Indian Male from Bay area for Duke ED1 (LEGACY) and Vandy ED2 [CA resident, 3.9 GPA, 34 ACT, economics, philosophy, finance, accounting]

I note this is part of why I mentioned that other private colleges may have robust merit programs.

Private colleges are of course aware that to attract some of the students they really want away from good OOS and sometimes in-state programs, they may need to offer a discount from their full COA. They often do that in part through generous need aid, and for some of these colleges that may be enough.

But some of these colleges appear to have found that generous need aid alone is not enough to enroll the classes they really want. So, they adopt merit programs as well.

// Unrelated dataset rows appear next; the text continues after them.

Estimated by a model fitted to DFT

zinc-blende GaAs, O_As-Ta_Ga complex by ML-HSE06 => neutral complex dissociation energy 1.19 eV
4H-SiC, Zn on C's site next to interstitial C by ML-HSE06 => binding energy for Zn_C(-1) + C_i(+1) → Zn_C–C_i(0) 3.1 eV
wurtzite ZnO (P63mc), substitutional C on the Zn site adjacent to Li substituting for Zn by ML-estimated HSE06 => binding energy for all-neutral constituents 3.23 eV
HfO2 (Pca21), I_O-W_Hf pair by ML-predicted HSE06 => pair binding energy (I_O(-1) + W_Hf(-1) → I_O–W_Hf(-2)) 1.89 eV
germanium, Ni_i defect paired with one Se atom in place of a host Ge atom at nearest-neighbour distance by surrogate HSE06 => pair binding energy at total charge +2 -0.02 eV
monoclinic ZrO2 (P21/c), nearest-neighbor pair of Si substituting for Zr and a Li_Zr substitution by ML-HSE06 => pair binding energy for a Fermi level at the host's own trapped hole's level 0.58 eV
α-quartz GeO2 (P3121), interstitial H next to interstitial Li by surrogate HSE06 => binding energy, neutral complex from neutral partners 2.86 eV
wurtzite AlN, Sc_Al substitutional defect in the first coordination shell of a single Lu atom replacing Al by ML-predicted HSE06 => binding energy (positive if they attract) (Fermi level at the valence band's top) 0.01 eV
wurtzite GaN, C_N-Cl_N pair by ML-estimated HSE06 => energy gain upon C_N(-1) + Cl_N(+2) → C_N–Cl_N(+1) 1 eV
zinc-blende BAs, vacancy on the B sublattice directly beside Ga at a site normally held by B by ML-HSE06 => binding energy (positive if they attract) (between neutral defects) 0.42 eV
MgO (Fm-3m), one Mn atom in an interstitial position in the first coordination shell of substitutional F on the O site by ML-estimated HSE06 => complex binding energy with E_F at mid-gap -0.3 eV
Hf0.5Zr0.5O2 in hafnia's polar orthorhombic form, with Hf and Zr in alternate (001) planes, 1NN complex of Zn on the Hf sublattice with F occupying one O site by surrogate HSE06 => binding energy (positive if they attract) (between neutral defects) 4.85 eV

Surrogate-model predictions

- L21 Co2MnAl(100)/cubic Rb2S(110) stack: ML-predicted r2SCAN+rVV10 (remark: this method failed a lab check: work of separation) interface separation energy 0.91 J m-2
- P63/mmc ZrNi3(0001) on Fm-3m Pt(111): ML-predicted r2SCAN+rVV10 interface separation energy 4.56 J m-2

Estimates only: a machine-learned model predicted what each named method would give, and no value below is a calculation or measurement. Some random noise has been added.

The short answer is that the surrogate DFT-HSE06 E_b (> 0 is attractive) for neutral pair from neutral constituents for Pt on Si's site next to interstitial Na in ZrSiO4 (I41/amd) is 5.38 eV.
For WS2 monolayer with As substituting for W sitting right next to an empty W lattice site (remark: all defects neutral), we find the surrogate DFT-HSE06 defect-defect binding energy to be about 0.7 eV.
With surrogate DFT-HSE06, the neutral complex binding energy for MoSe2 monolayer containing a single Si atom replacing Se and an added Ag atom on top of the layer as nearest neighbours is 2.6 eV.
Note that the surrogate DFT-HSE06 complex binding energy (positive = bound) for neutral pair from neutral constituents for the complex formed by a ruthenium interstitial and arsenic substituting for selenium in 2H-WSe2 (P63/mmc, No. 194) is 1.51 eV.
The predicted complex binding energy (sum of the two neutral formation energies minus that of the neutral pair) for the 1NN complex of a single Pd adatom with Sb on the S sublattice in MoS2 monolayer, using surrogate DFT-HSE06, is 1.6 eV.
The surrogate DFT-HSE06 pair binding energy for neutral defects (positive if bound) for Bi on N's site next to Pd on Si's site in beta-Si3N4 (P63/m) is about 5.35 eV.
These calculated values have been blurred a little, so none is exact

formula & space group & system & functional & migration enthalpy (along [0 1 0]) [eV] \\
\hline
HfO2 & P21/c & interstitial K atoms in the +1 charge state, monoclinic & approximate r2SCAN & 1.99 \\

And as a high level observation, if you are actually competitive for admissions to the sorts of private colleges ranked in the top 20 National Universities by the US News, you are very likely also competitive for merit offers from a wide variety of other private colleges.

Incidentally, some public colleges also try to make their OOS program more competitive with merit. But it is less common, including because for many publics the OOS program is intended to provide revenues that are effectively cross-subsidies for in-state students.

OK, so at that high level, you really have something like five categories to potentially consider as an applicant without need:

Privates without merit, privates with merit, OOS without merit, OOS with merit, and in-state.

Now of course if you are sufficiently wealthy you truly do not care about cost at all, none of this may matter to you. Just pick your favorite whatever category it may happen to fall into.

But if your position is more that there has to be enough additional marginal value to justify any additional marginal cost over your in-state options–that make sense, but depending on how those middle categories work out for you, some of them might well survive such a test.

Indeed, possibly with enough merit, some of your private or OOS options could actually be less expensive than your in-state options, even if you have no ability to get need aid.